> **Goal of the exercise**
Check each statement against the comments on project pricing. Reply yes or no for each, and quote the exact words that decide it.
1. One commenter would love a formula for weekly costs.
2. According to the comment that mentions an engine, it takes several days to figure out a cost.
3. The commenter who writes "No offense" says that going through the process involves providing an email address.

> **Extract**
####################

Would be good to get more info of how much you can make as a developer and how much projects are likely to cost, though.



Agreed, I hate sites that provide no information on relative pricing. I’d love a formula for weekly costs and a low-level guestimate tool for project size/scope/cost… before having to fill out any form info.


We actually do not make you fill out any forms is the great thing and we do have an engine that figures out a pretty detailed cost within minutes of chatting with you. Sorry if this isn't clear! What might you be looking to build?


No offense, I have to start with a form and provide you my email address to go through that process. It may be super simple - but I was talking more of a calculator style solution that didn’t require giving you a way to spam me forever.


Twist ending - Selling mailing lists is the actual business.

####################

> **Records shown**
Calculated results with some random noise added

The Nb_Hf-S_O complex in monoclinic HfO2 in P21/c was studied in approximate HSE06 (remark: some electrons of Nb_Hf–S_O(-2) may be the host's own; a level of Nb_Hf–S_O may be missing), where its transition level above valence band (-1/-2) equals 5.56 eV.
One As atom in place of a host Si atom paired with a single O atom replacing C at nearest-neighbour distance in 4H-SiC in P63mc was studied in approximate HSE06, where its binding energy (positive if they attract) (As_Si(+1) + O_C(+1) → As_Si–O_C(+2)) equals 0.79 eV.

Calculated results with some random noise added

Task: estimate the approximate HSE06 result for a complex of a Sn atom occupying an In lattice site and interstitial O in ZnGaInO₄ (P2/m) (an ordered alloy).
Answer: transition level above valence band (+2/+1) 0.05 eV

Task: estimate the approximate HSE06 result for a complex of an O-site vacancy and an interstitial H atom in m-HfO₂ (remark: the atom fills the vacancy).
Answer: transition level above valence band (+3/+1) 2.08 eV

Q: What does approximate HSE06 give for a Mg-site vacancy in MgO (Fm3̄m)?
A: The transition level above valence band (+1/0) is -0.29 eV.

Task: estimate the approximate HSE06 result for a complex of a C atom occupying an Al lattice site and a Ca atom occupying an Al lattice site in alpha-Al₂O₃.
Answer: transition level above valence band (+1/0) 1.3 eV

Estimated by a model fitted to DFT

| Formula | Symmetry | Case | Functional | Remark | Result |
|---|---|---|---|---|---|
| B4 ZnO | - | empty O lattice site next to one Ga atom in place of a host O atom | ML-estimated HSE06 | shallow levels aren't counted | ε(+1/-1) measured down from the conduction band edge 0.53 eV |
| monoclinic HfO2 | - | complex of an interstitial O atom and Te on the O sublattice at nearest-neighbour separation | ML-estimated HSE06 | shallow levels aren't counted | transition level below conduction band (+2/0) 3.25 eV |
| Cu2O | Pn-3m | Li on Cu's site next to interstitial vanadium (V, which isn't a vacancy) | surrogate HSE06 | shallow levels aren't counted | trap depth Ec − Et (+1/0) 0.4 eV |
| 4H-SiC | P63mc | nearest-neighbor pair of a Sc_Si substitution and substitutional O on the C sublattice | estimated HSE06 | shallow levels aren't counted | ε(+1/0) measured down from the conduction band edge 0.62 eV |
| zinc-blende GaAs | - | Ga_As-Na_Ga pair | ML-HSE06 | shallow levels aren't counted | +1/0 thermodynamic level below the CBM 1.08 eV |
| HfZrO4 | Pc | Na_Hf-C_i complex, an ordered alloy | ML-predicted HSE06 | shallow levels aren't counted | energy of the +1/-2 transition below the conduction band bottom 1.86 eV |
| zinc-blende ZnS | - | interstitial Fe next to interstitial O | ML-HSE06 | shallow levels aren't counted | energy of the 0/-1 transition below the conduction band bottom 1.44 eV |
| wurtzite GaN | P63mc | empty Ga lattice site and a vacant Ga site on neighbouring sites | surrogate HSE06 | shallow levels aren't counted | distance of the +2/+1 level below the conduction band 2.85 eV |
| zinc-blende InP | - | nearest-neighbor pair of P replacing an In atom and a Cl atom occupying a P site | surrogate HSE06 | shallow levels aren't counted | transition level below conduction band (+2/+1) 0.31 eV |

####################

> **Solution to this problem**
1. Yes: "I’d love a formula for weekly costs"
2. No: "figures out a pretty detailed cost within minutes of chatting with you"
3. Yes: "I have to start with a form and provide you my email address to go through that process"